Jargon Buster

In the digital world a lot of jargon is used. So this is the place where I explain what all those buzz terms mean, in layman’s terms.


  • Anchor Text – the words you use to link out from your website.


  • Back Link – a link from somebody’s website through to yours.
  • Black Hat – this term is used to describe practices that are against Google’s guidelines. If you’re caught doing this, Google may issue you with a penalty, which will negatively impact where you appear in searches.


  • Crawling – this term is used to describe search engines discovering your web page.
  • Cornerstone Content – this content is the backbone of your site. Mark your best and most important articles on your site as ‘cornerstone’. these are the articles you want to be ranking on Google and they should be long and informative.


  • De-indexed – this means that you’ve asked Google to remove your page from its index.
  • Dofollow Link – search engines count these links as votes of quality. By default, all links are dofollow, unless they are modified to be nofollow.
  • Domain Authority – a metric devised by Moz, to rank the your link profile. Generally, the more links you get pointing back to your website, the better.  Every website has Domain Authority attributed to it. The number will be between 1 and 100. 1 is the lowest and 100 is the highest.





  • Hyperlink – a link which is found within an article. Sending users to another page within your site, or to external website.


  • Indexing – the way that Google stores your page once it has been discovered.



  • Keyword – this is a word that a user may type into Google. You can tailor your web page to come up in that list of results.
  • Keyword Research – using websites and web tools, to determine what keywords you should try to rank for. The aim is to find terms which have traffic, but not a vast amount of competition. If you do it successfully, you’re much more likely to rank in Google.

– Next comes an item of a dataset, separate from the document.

Simulation summary

We ran r2SCAN on palladium silver selenide (Pd7AgSe2) [I4/mmm, tetragonal] and found that its Pd-4d N(EF) per eV per Pd atom is 0.60, its Ag-4d N(EF) per eV per Ag atom is 0.10 and its Se-4p N(EF) per eV per Se atom is 0.75. When Sr6Pd3Au intermetallic [P2_1/m, monoclinic] is calculated with r2SCAN, the plasma energy is 1.72 eV, the square root of the mean-square Fermi velocity is 2.85 ×10⁵ m/s, the ρλ is 50.5 ×10⁻¹⁶ Ω m², the minimum plasma frequency is 1.50 eV, the Drude plasma energy (maximum over directions) is 1.84 eV and the product of bulk resistivity and mean free path (ρ0λ) along the optimal axis is 44.4 ×10⁻¹⁶ Ω m². We ran r²SCAN+U on TiFe3Bi3SrO12 [R3, rhombohedral] and found that its volume is 12.4 A^3/atom. We ran r2SCAN on Sr2YAu4Ga3 intermetallic [P-4m2, tetragonal] and found that its 4d orbital population per Y atom (occupied states) is 2.2, its yttrium 4d band centre (filled states only, Fermi level at zero) is -2.51 eV, its 5d orbital population per Au atom (occupied states) is 9.6, its gold 5d band centre (filled states only, Fermi level at zero) is -5.08 eV, its 4s orbital population per Ga atom (occupied states) is 1.5 and its gallium 4s band centre (filled states only, Fermi level at zero) is -6.42 eV. We ran r2SCAN on ZrCu3Zn [P21/m] and found that its volume is 14.2 A^3/atom. We ran r²SCAN with spin–orbit coupling on CsMnHP3O10 [C2] and found that its magnetocrystalline anisotropy energy per unit volume is 0.50 MJ/m³ and its magnetic anisotropy energy (MAE) is 0.73 meV per magnetic atom. When Sc2PtAg [Fm-3m] is calculated with r2SCAN, the N(EF) with SOC is 0.58 per eV per atom. When Nb4C3P [P6_3/mmc, hexagonal] is calculated with r2SCAN, the density of states at the Fermi level is 0.24 per eV per atom. We ran r²SCAN+U on PtNiTeO6 [P4_2nm, tetragonal] and found that its E(VB) − E(VB−1) in the spin channel of the valence-band maximum is 0.00 eV. When calcium rhodium iridium germanide (Ca2RhIrGe4) [Amm2, orthorhombic] is calculated with r2SCAN, the mean Bader atomic volume of calcium is 13.5 Å3, the mean Bader atomic volume of rhodium is 20.5 Å3, the mean Bader atomic volume of iridium is 23.4 Å3 and the mean Bader atomic volume of germanium is 20.3 Å3. We ran r2SCAN on TiRh3In2 intermetallic [P4/mmm, tetragonal] and found that its computed electronic band gap is 0.00 eV. When rubidium yttrium plutonium telluride (Rb3YPu2Te6) [C2/m, monoclinic] is calculated with HSE06, the computed minimum direct energy gap is 1.96 eV. When La2Pt6ZnP [Pmmn] is calculated with r2SCAN, the formation energy is -1.01 eV/atom. When MnAmSbO6 [P-31c] is calculated with r²SCAN+U, the saturation magnetization is 0.91 T. When barium copper fluoride (Ba3Cu2F12) [Pnnm, orthorhombic] is calculated with r²SCAN shifted to the HSE06 gap, the direct absorption edge (α = 1 μm⁻¹) is 3.19 eV, the computed optical absorption onset relative to Eg is 0.03 eV, the direct absorption edge (α = 10 μm⁻¹) is 3.70 eV, the optical absorption coefficient for vertical transitions at a wavelength of 589 nm is 0.00 per μm and the theoretical maximum power conversion efficiency of a 0.5 μm thick solar cell from direct absorption is 1.9 %. We ran r2SCAN on LaMgIn intermetallic [P-62m, hexagonal] and found that its volume is 28.7 A^3/atom. When RhPdGe [Pnma] is calculated with r2SCAN, the volume is 14.6 A^3/atom. We ran r2SCAN on zinc niobium selenide (ZnNb2Se4) [C2/m, monoclinic] and found that its incompressibility is 81 GPa. When actinium scandium oxide (AcScO3) [Imma, orthorhombic] is calculated with r²SCAN shifted to the HSE06 gap, the na(589 nm) is 2.07, the n (E ∥ b, λ = 589 nm) is 2.07 and the RI at 589 nm (along c) is 2.10. When ordered Zr0.75Ti0.25 [Imm2, orthorhombic] is calculated with r2SCAN, the density of states at the Fermi level is 0.93 per eV per atom. When SrLaIn [P63/mmc] is calculated with r2SCAN, the average QTAIM charge of Sr is 1.14 e, the average QTAIM charge of La is 1.04 e and the average QTAIM charge of In is -2.18 e. We ran r2SCAN on strontium nickel boride (SrNi3B) [Imma, orthorhombic] and found that its optical absorption per unit volume of a small spherical particle in water between 400 and 700 nm is 22 μm²/μm³ and its optical absorption per unit volume of a small spherical particle in water between 700 and 1350 nm is 4.8 μm²/μm³. We ran r2SCAN on CaIn2As2O7 [R32] and found that its computed rate of change of the minimum vertical gap with the natural logarithm of volume is -0.81 eV and its bulk modulus B is 45.4 GPa. When RbNpCl2F6 [Immm] is calculated with r²SCAN+rVV10, the magnitude of the spin contribution to the neptunium magnetic moment in the presence of SOC is 1.63 μB and the net spin moment μS from a spin-orbit calculation is 1.87 μB per formula unit.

  • Long-tail Keyword – a phrase, generally made up of between three and five words. An example of a long-tail keyword would be “yellow Ford Escort”. The term is more specific, which means that less people will be searching for it. But the search traffic you do get will be stronger.


  • Meta Data / Meta Description – this is the snippet of information about your URL, which Google displays within search results. If you don’t manually add it, then Google will add something automatically.


  • Nofollow Link – This tag, within the link, tells search engines to ignore it. These links do not benefit search engine rankings.


  • Organic Traffic – web traffic that is earned because of the quality of the content, rather than through paying for an advertisement.


  • PBN – ‘Private Blog Network’. This term refers to a series of websites that have just been set up to boost the authority of another site. They are usually owned by the same person or organisation.


  • Query – the word(s) that the user type into a search engine.



  • Search Engine – a site that provides results to search queries. Google is the biggest and most well known.


  • SERP – A ‘Search Engine Results Page’. This term refers to the page you see after you’ve made a search query,


  • Traffic – visitors to your website.




  • White Hat – SEO practices that meet Google’s quality guidelines.



  • Yoast – a popular WordPress plugin. Used to assist with SEO. There are free and paid-for versions.